On the next page is an excerpt from Client 9 on Frederic Dicker the man known as "FUD."
Excerpt: WHAT MAKES DICKER SO FEARED
Increasingly, the preferred vehicle for attacks on the governor was a single Albany journalist: Frederic Uberall Dicker of the New York Post, sometimes known as “FUD.” Within the capital press corps, the sixty-three-year-old Dicker wasn’t the fairest of the most enterprising or even the most accurate reporter around. But he was surely the most influential.

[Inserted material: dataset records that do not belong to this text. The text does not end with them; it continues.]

DFT results

We ran r²SCAN on AgInGa$_5$ (#123) and found that its lattice constant a is 4.083 Å, its lattice constant c is 8.305 Å, its density is 6.853 g/cm³ and its mean distance to the nearest neighbour is 2.889 Å.
We ran HSE06 on TiAg (#227) and found that its magnetic moment is 1.0 μB/atom.
When LuCo (Pm-3m) is calculated with MS-PBEl, the magnetic moment is 0.3 μB/atom.
We ran r²SCAN+D3(BJ) on C$_{14}$H$_{14}$N$_4$O$_4$ (#2) ((001)-plane biaxial strain: -1.5%) (remark: doubtful) and found that its electron effective mass is 4.30 m_e.
When CrRh$_2$Te$_4$ (#12) ((100)-plane biaxial strain: -3%) is calculated with r²SCAN, the computed band gap is 0.0 eV.
When MgHg$_2$Zn$_3$Te$_6$ (#156) is calculated with LDA, the electron effective mass is 0.04 m_e.
When Ba$_3$CaAg$_4$Se$_2$Te$_2$F$_4$ (#107) ((001) in-plane biaxial strain of +2.4%, no out-of-plane cell relaxation) is calculated with SevenNet-l3i5 (machine-learned potential), the energy relative to the unstrained cell is 7.965 meV/atom and the mean in-plane stress, positive in tension is 2.121 GPa.
When Lu$_3$HfN$_4$ (#65) is calculated with GGA-PBEsol, the density of states within about 0.2 eV of the Fermi level is 0.129 states/eV per atom.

DFT results

When the (1 1 0) facet of strontium dihydride (Fm-3m) (d_slab = 8.3 Å) is calculated with DFT (LDA), the electron affinity is 2.28 eV.
We ran DFT (LDA) on the (1 0 0) facet of In₂GaAl₃As₆ (C2/m) (d_slab = 20.4 Å) and found that its surface energy is 0.69 J/m².
We ran DFT-PBE on Cu substituting for Mg (site 2 of 2) in Mg2GeSiO6 (R3) (1 in 8) and found that its net spin moment of the cell is 1 μB and its largest spin moment on one atom is 0.645 μB.
When the (1 1 0) facet of YNbPd (I4mm) (d_slab = 6.8 Å) is calculated with DFT-PBE (remark: doubtful: it includes the strain energy of another functional's geometry), the surface energy is 1.19 J/m².
When FeNi2ZnAl2 (Pm) is calculated with DFT-PBE, the net moment is 0.06 μB per atom.
When a neutral Si-on-Ge antisite in SnGeSiN4 (P21/m) (28-atom cell, from the pure elements) is calculated with DFT-PBEsol (remark: doubtful: it includes the strain energy of another functional's geometry), the defect formation energy is -2.42 eV.
When the (11-20) facet of ordered CaSe₀.₅Te₀.₅ (R-3m) (d_slab = 8.7 Å) is calculated with DFT (LDA), the electron affinity is 2.56 eV.
When the (1 1 0) facet of TeSe (P4/mmm) (d_slab = 14.3 Å) is calculated with DFT-PBEsol, the surface energy is 0.24 J/m².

formula & space group & method & formation energy per atom [eV atom⁻¹] & experimental value \\
\hline
TaNbN$_{2}$ & Pm & r²SCAN & -1.35 & - \\
ThTe$_{2}$O$_{6}$ & Pbcn & r²SCAN+rVV10 & -2.13 & - \\
La$_{3}$Ag & Pm$\bar{3}$m & r²SCAN+rVV10 & 0.01 & - \\
Te3Se3 & R-3 & r²SCAN+rVV10 & 0.01 & - \\
CaSn$_{2}$(OH)$_{6}$ & R$\bar{3}$ & r²SCAN & -1.43 & - \\
Ba$_{7}$Ir$_{6}$O$_{19}$ & C2/m & r²SCAN & -1.90 & - \\
CaMg$_{8}$B$_{12}$O$_{3}$ & P3m1 & r²SCAN & -0.86 & - \\
Ta10Ga5GeC2 & P1 & r²SCAN & -0.26 & - \\
HfZr$_{3}$Tl$_{2}$C$_{2}$ & P3m1 & r²SCAN & -0.75 & - \\
RbAg$_{2}$TaTe$_{4}$ & Pna2$_{1}$ & r²SCAN & -0.53 & - \\
CrTi$_{3}$O$_{3}$N$_{3}$ & R3 & r²SCAN & -2.18 & - \\
fergusonite YNbO$_{4}$ & - & HSE & -3.30 & - \\
NbAl$_{4}$ & Cmcm & r²SCAN & -0.28 & - \\
GaVO$_{4}$ & Cmcm & r²SCAN+U & -2.26 & - \\
Nb$_{2}$O$_{3}$ & C2/c & r²SCAN & -2.55 & - \\
LiZr2Rh2AgSn2 & R3m & r²SCAN+rVV10 & -0.65 & - \\
AlC$_{6}$As & P6$_{3}$mc & r²SCAN & 0.98 & - \\
Sr$_{2}$HgGe & Fm$\bar{3}$m & r²SCAN & -0.65 & - \\
half-Heusler LuPtSb & F$\bar{4}$3m & r²SCAN+rVV10 & -0.68 & - \\
W$_{2}$N & P6$_{3}$/mmc & r²SCAN & -0.25 & W2N (face centred cubic, Fm-3m): formation enthalpy -71 kJ/mol \\
Pb$_{3}$As$_{2}$ & R$\bar{3}$m & optB86b-vdW & -0.03 & - \\
LiBaIrF$_{6}$ & P2$_{1}$/c & r²SCAN & -2.83 & - \\
CuBe$_{4}$O$_{5}$ & P$\bar{4}$m2 & r²SCAN+U & -2.58 & - \\
ThZnSbN & P4/nmm & r²SCAN & -1.18 & - \\
orthorhombic CuTa2O6 & Pmmm & r²SCAN+U & -2.67 & - \\
BaZn$_{2}$Se$_{3}$ & Pmn2$_{1}$ & r²SCAN+rVV10 & -1.22 & - \\
Ti$_{12}$Ir$_{2}$PtSi & Fm$\bar{3}$ & r²SCAN & -0.60 & - \\
Be2Nb2O7 & C2/c & HSE & -2.65 & - \\
Na$_{2}$NiBeGa$_{4}$As$_{3}$ & R3m & r²SCAN & -0.43 & - \\
ScSbSe & P4/nmm & r²SCAN & -1.24 & - \\
BiGaO3 & R3c & r²SCAN+U & -1.74 & - \\
CsInO$_{2}$ & Pna2$_{1}$ & r²SCAN+rVV10 & -1.72 & - \\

Simulation summary

We ran DFT (r2SCAN) on Tl$_2$PO$_3$ [Pbca] and found that its electron mass (along a) is 0.69 m_e, its electron mass (along b) is 0.93 m_e and its electron mass (along c) is 1.6 m_e.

Calculated properties

InZnGa6 (P4/mmm); r2SCAN; electronic DOS in a window of about ±0.2 eV centered on the Fermi energy 0.318 states/eV per atom
In3Ga2As5 (R3m); r2SCAN; volume per atom 26.2 Å³ per atom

Dicker was a crusty veteran of nearly thirty years in Albany, a self-described “equal-opportunity prick.” His column, published every Monday, invariably relied on anonymous sources and the breathless tone of tabloid scandal. It was usually one-sided, bereft of anything resembling perspective, and frequently did someone’s dirty work. A reformed socialist who wore a beret and drove a Porsche, Dicker didn’t hesitate to bully bureaucrats in his self-anointed role as advocate for the little guy. When a state police flack didn’t respond to his queries rapidly enough, Dicker warned that if he continued “to duck and dodge,” his “pattern of behavior as a ‘public information officer’ will be the subject of a future article in the New York Post.”
"When the love affair reached its inevitable end, he wouldn’t just break your heart—he’d tear it out and eat it."
What made Dicker so powerful was how his voice was amplified: by his paper’s screaming headlines; by his role as host of an Albany radio show (broadcast from his statehouse office) and a local TV commentator; and by his influence over the rest of the press corps, which inevitably echoed his scoops in more muted tones. What made Dicker so feared was that he was venemously fickle. He abruptly turned on his heroes, unfairly tearing them down after unfairly building them up. Romancing Dicker was dangerous. When the love affair reached its inevitable end, he wouldn’t just break your heart—he’d tear it out and eat it.